Starr: Hobby Lobby case tests liberty

Former Whitewater prosecutor and current Baylor President Ken Starr says the Southern Baptist owners of Hobby Lobby’s objection to mandated contraception coverage under Obamacare tests the principle of accommodation of religious beliefs.

By Bob Allen

Baylor University President Ken Starr identified the pending case involving Hobby Lobby over mandated contraception coverage in the Affordable Care Act as a crucial test for religious liberty at a recent international conference on Christianity and freedom.

Speaking in Rome at a Dec. 13-14 conference co-sponsored by Baylor’s Institute for Studies of Religion and Georgetown University’s Religious Freedom Project, Starr said the Supreme Court must decide whether requiring business owners morally opposed to birth control to include contraception in their employee health plans infringes upon their free exercise of religion.

ken starrStarr said the case will test the principle of accommodation, established in the Religious Freedom Restoration Act adopted in 1993 to prevent laws that substantially burden the free exercise of religion without a compelling interest on the part of government.

Hobby Lobby founder David Green, a member of Council Road Baptist Church in Bethany, Okla., and members of his family say emergency contraception that terminates a pregnancy after fertilization occurs runs contrary to their deeply held religious beliefs regarding the sanctity of human life.

“The question for the court is whether or not RFRA allows a for-profit corporation to refuse to provide what is required to be provided to their employees by federal law, solely because of the owners’ religious beliefs,” Starr said. “This will be closely watched in the months ahead — an enormous test of RFRA and, more broadly, the principle of accommodation.”

Starr traced the contribution of Baptists to the historical development of the American commitment to religious liberty and separation of church and state.
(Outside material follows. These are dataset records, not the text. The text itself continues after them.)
Surrogate-model predictions.

[ML-r²SCAN with HSE06 band edges] ZnCu2GeS4 (space group Pc), Zn-site Li (LiZn), in the growth that favours it most (remark: further charges may be stable): ΔHf (EF = E_VBM + Eg/2) = -0.09 eV
[ML-r²SCAN+rVV10 with HSE06 band edges] R-3m B13C2(01-12) on R-3m GaGeTe(0001) (remark: this method failed a lab check): n-type barrier height = 0.58 eV
[ML-r²SCAN+rVV10] Pt (111) on HfSi (111) (remark: this method failed a lab check): work of interfacial separation per unit area = 4.75 J m⁻²
[ML-r²SCAN+rVV10] ZrTe3 (001)/LiCl (100), coincidence cell 2 (remark: this method failed a lab check): interface separation energy = 0.23 J m⁻²
[ML-r²SCAN with HSE06 band edges] Ti3SiC2/6H-SiC (0001) contact (remark: this method failed a lab check): n-type barrier height = 0.86 eV
[ML-r²SCAN+rVV10] cubic CdS (100)/AgAlS2 (101) (remark: this method failed a lab check): interface separation energy = 0.93 J m⁻²
[ML-HSE06] Ag4Cl5 (space group P-1): predicted band gap Eg = 0.00 eV
[ML-r²SCAN+U, with HSE06's ε∞] Ca2MnO6H6 (space group P2_1/c): total (electronic + ionic) dielectric constant = 12.1
[ML-r2SCAN] amorphous Sr–Si–O–N (27.3 at.% Sr, 16 at.% Si, 51.6 at.% O and 5.1 at.% N) (remark: a learned potential made the glass): formation energy per atom (ΔEf) = -2.99 eV/atom
[ML-r2SCAN] CrSc2C3 (space group P6_3/mmc): intraband plasma frequency = 2.35 eV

He cited Roger Williams’ — founder of the first Baptist church in America, in Providence, R.I., in 1638 — who called for a “hedge or wall of separation between the garden of the church and the wilderness of the world.”

He also noted the role of John Leland, a Baptist minister who preached in New England and Virginia who called for a Bill of Rights in the Constitution that would include protection of religious liberty, leading to the First Amendment guarantee that “Congress shall make no law respecting an establishment of religion, or prohibiting the free exercise thereof.”

“Freedom of religion — including freedom of conscience — had triumphed,” Starr said. “The American constitutional framework had been constructed.”

“But as the Hobby Lobby case now pending before the Supreme Court demonstrates, the contours of the constitutional provisions remain subject to vigorous debate,” he said. “The promise of religious liberty remains under challenge.”

Starr made his remarks at “Christianity and Freedom: Historical and Contemporary Perspectives," where experts on religious liberty cautioned that discrimination and persecution against Christians is growing in many regions of the world. 

The head of the Chaldean Catholic Church, Patriarch Louis Sako of Baghdad, warned that “extremist political Islam is growing in the Middle East," causing death and upheaval both for Christians and moderate Muslims.

Starr, a former federal judge and Whitewater prosecutor who became president of the Baptist-affiliated Texas university in 2010, recently penned an op-ed article calling for Western governments to pay more attention to the exodus of Christians from the Middle East, creating “not only a humanitarian crisis, but a looming national security problem for the West.”

“The United States in particular should mount an aggressive diplomatic initiative to convince Middle Eastern societies that they must protect their Christian communities, and ensure that they become equal citizens in both law and culture,” Starr wrote. “If those societies fail in this critical task, the results could be catastrophic — for the Christians themselves, and for the great causes of global peace, freedom and justice for all people.”